NAB League Player Focus: Sam Butler (GWV Rebels)

GREATER Western Victoria (GWV) Rebels prospect Sam Butler is one of the most promising players out of the country region in 2021, and has a name familiar to most as the brother of St Kilda forward, Dan. The 18-year-old has a similar burst of speed and goal sense, but has recently gained greater exposure in the midfield where his ground level game has shone.

Most recently, Butler starred in the Rebels’ comprehensive 79-point victory over Gippsland Power at Mars Stadium, spending a half up forward before being thrust into the centre bounce mix. He ended up with 27 disposals, six marks, seven tackles, and two goals to come under our NAB League Player Focus microscope for Round 8.

Sam Butler
GWV Rebels/Vic Country

DOB: 10/02/2003
Height/Weight: 184cm/73kg
Position: Midfielder/Forward

2021 Averages:
NAB League (6 games)

19.3 disposals | 9.8 kicks | 9.5 handballs | 4.2 marks | 5.5 tackles | 2.8 inside 50s | 1.0 rebound 50s | 1.0 goals (6 total)

2021 NAB League, Round 8 | GWV Rebels 16.20 (116) def. Gippsland Power 6.1 (37)

Player Focus: #1 Sam Butler (GWV Rebels)

Stats: 27 disposals (11 kicks, 16 handballs), 6 marks, 7 tackles, 6 inside 50s, 1 rebound 50, 2 goals

Quarter-by-quarter:

Q1:

After his recent midfield initiation, Butler started the game back in his equally familiar forward post as the GWV coaches shuffled their magnets.

He served a reminder of his potent forward craft, able to snare two goals with sound finishing inside 50. The first saw him nip in front of the leading Josh Rentsch to mark overhead, before converting a 35m set shot with aplomb. The second was in open play, as Butler picked up the bobbling ground ball on the outside of a forward 50 stoppage and quickly snapped it home as he was spun in a tackle.

Outside of his scoreboard impact, Butler worked hard off the line to impact the opening centre bounce and get his hands on the ball early, looking clean at ground level with his ability to swoop on loose balls at speed and flick out effective handballs.

He also laid a couple of strong tackles, chasing and locking up opponents, to cap off a productive term which yielded six disposals (two kicks, four handballs), two tackles and two goals.

Q2:

Continuing in his forward role, Butler began to find even more space as he pushed up the ground before helping to link GWV inside attacking 50.

His first act was a well-judged overhead mark from a long Gippsland kick-in, locking the play in his side’s front half. He showed strong hands and judgement once again with a mark on the wing, before working forward to mark uncontested inside 50.

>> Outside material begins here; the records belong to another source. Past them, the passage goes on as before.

triclinic C$_{10}$H$_{13}$NO$_{5}$Rh (space group #2); r2SCAN+rVV10; electron occupation of the 2p subshell per carbon atom 2.6; centre of gravity of the occupied C 2p states with respect to the top of the valence band -6.21 eV; electron occupation of the 2p subshell per oxygen atom 4.7; centre of gravity of the occupied O 2p states with respect to the top of the valence band -5.31 eV
CaMg6Ag6 (space group Immm); DFT-r2SCAN; electron occupation of the 4d subshell per silver atom 9.9; band center ε_4d − E$_{F}$ of occupied Ag states -5.17 eV
Sr2MnRh3Ge4 (space group P-4m2); DFT-r2SCAN; electron occupation of the 4p subshell per germanium atom 3.0; band center ε_4p − E$_{F}$ of occupied Ge states -3.11 eV
La2Ru2Zn (space group C2/c); DFT-r2SCAN; electron occupation of the 3d subshell per zinc atom 9.9; band center ε_3d − E$_{F}$ of occupied Zn states -7.04 eV
tetragonal Fe$_{6}$PtRh (space group #123); DFT-r2SCAN; electron occupation of the 3d subshell per iron atom 6.7; band center ε_3d − E$_{F}$ of occupied Fe states -2.98 eV; electron occupation of the 4d subshell per rhodium atom 8.4; band center ε_4d − E$_{F}$ of occupied Rh states -3.46 eV; electron occupation of the 5d subshell per platinum atom 9.0; band center ε_5d − E$_{F}$ of occupied Pt states -4.60 eV
Ag3InAl (space group P21/c); DFT-r2SCAN; electron occupation of the 4d subshell per silver atom 9.8; band center ε_4d − E$_{F}$ of occupied Ag states -5.46 eV; electron occupation of the 5s subshell per indium atom 1.2; band center ε_5s − E$_{F}$ of occupied In states -6.14 eV; electron occupation of the 5p subshell per indium atom 2.5; band center ε_5p − E$_{F}$ of occupied In states -3.79 eV
monoclinic FeLi$_{4}$O$_{6}$Te (space group #5); r2SCAN+U; electron occupation of the 3d subshell per iron atom 6.2; centre of gravity of the occupied Fe 3d states with respect to the top of the valence band -3.40 eV; electron occupation of the 5s subshell per tellurium atom 0.7; centre of gravity of the occupied Te 5s states with respect to the top of the valence band -10.85 eV; electron occupation of the 5p subshell per tellurium atom 1.3; centre of gravity of the occupied Te 5p states with respect to the top of the valence band -7.10 eV
triclinic Hf$_{2}$N$_{2}$O (space group #1); DFT-r2SCAN; electron occupation of the 5d subshell per hafnium atom 1.9; centre of gravity of the occupied Hf 5d states with respect to the top of the valence band -3.40 eV; electron occupation of the 2p subshell per oxygen atom 5.0; centre of gravity of the occupied O 2p states with respect to the top of the valence band -4.18 eV; electron occupation of the 2p subshell per nitrogen atom 4.2; centre of gravity of the occupied N 2p states with respect to the top of the valence band -2.25 eV
cubic AuInMg (space group #216); DFT-r2SCAN; electron occupation of the 5d subshell per gold atom 9.7; band center ε_5d − E$_{F}$ of occupied Au states -5.16 eV; electron occupation of the 5s subshell per indium atom 1.5; band center ε_5s − E$_{F}$ of occupied In states -5.45 eV; electron occupation of the 5p subshell per indium atom 2.6; band center ε_5p − E$_{F}$ of occupied In states -2.68 eV
tetragonal Er$_{2}$InNi$_{2}$ (space group #127); DFT-r2SCAN; electron occupation of the 5d subshell per erbium atom 2.2; band center ε_5d − E$_{F}$ of occupied Er states -2.29 eV; electron occupation of the 3d subshell per nickel atom 8.9; band center ε_3d − E$_{F}$ of occupied Ni states -1.77 eV; electron occupation of the 5s subshell per indium atom 1.1; band center ε_5s − E$_{F}$ of occupied In states -6.04 eV
tetragonal Cu$_{4}$NiZn$_{15}$ (space group #123); DFT-r2SCAN; electron occupation of the 3d subshell per nickel atom 9.1; band center ε_3d − E$_{F}$ of occupied Ni states -1.87 eV; electron occupation of the 3d subshell per copper atom 9.8; band center ε_3d − E$_{F}$ of occupied Cu states -3.69 eV; electron occupation of the 3d subshell per zinc atom 10; band center ε_3d − E$_{F}$ of occupied Zn states -8.04 eV
monoclinic F$_{4}$HORbTe (space group #15); DFT-r2SCAN; electron occupation of the 5p subshell per tellurium atom 1.6; centre of gravity of the occupied Te 5p states with respect to the top of the valence band -4.29 eV; electron occupation of the 2p subshell per oxygen atom 5.0; centre of gravity of the occupied O 2p states with respect to the top of the valence band -2.67 eV; electron occupation of the 2p subshell per fluorine atom 5.6; centre of gravity of the occupied F 2p states with respect to the top of the valence band -2.90 eV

As Butler looked to stamp his mark on the game, he fell short on a couple of occasions. His mark just inside the 50m arc saw him go back and take a set shot, which fell short, while a running foray saw him caught holding the ball as he streamed towards goal, looking to take on the defender with a second bounce.

Ultimately, Butler ended up with a similar output in terms of numbers, managing six disposals (three kicks, three handballs) and four marks as he found space further afield, suiting the high half-forward role.

Q3:

Butler’s return to the midfield came in term three as he was rotated on-ball after around five minutes.

While it took him a little time to warm to his engine room operations, Butler got involved with some sharp touches on both sides of the contest. He darted a beautiful inboard kick to Marcus Herbert at centre half-forward, and looked typically assured at ground level with his clean use by hand.

He was a touch less productive with his disposals as Gippsland did well to pressure the ball carrier, with a lot of his handballs to the first option and sometimes transferring said pressure. Still, Butler added another six disposals (two kicks, four handballs) and a mark as he adjusted to the midfield move.

Q4:

The fourth quarter was Butler’s best in terms of numbers and right up there with the opening term for impact – just in a different department.

He started with great intent, earning a holding the ball free kick at the first centre bounce by hunting the ball carrier and catching him unawares. From there, a lot of Butler’s work was done around the stoppages with continually sharp gathers at ground level. He showed an innate ability to keep his arms up and disposal of the ball in tackles, while also using his burst of speed to bustle to the outside.

He added a bit of run on the outer via a one-two play with Fraser Marris, and capped off a really solid outing with nine disposals (three kicks, six handballs) from midfield.

Closing thoughts…

Butler again showed just why he is one of GWV’s most promising prospects in 2021, hitting the scoreboard when stationed up forward before proving sharp at the contest through midfield. Having boosted his running capacity, the 18-year-old has been able to more consistently showcase his key strengths, in that burst of speed and wickedly clean hands. He can impact at ground level and in the air, while also providing solid tackling pressure and the added bonus of goal threat. Going forward, Butler could perhaps back his pace more when coming away from the contest, taking more time to get free himself and taking more meterage before disposing of the ball. His first-option policy is working pretty well at the moment, though.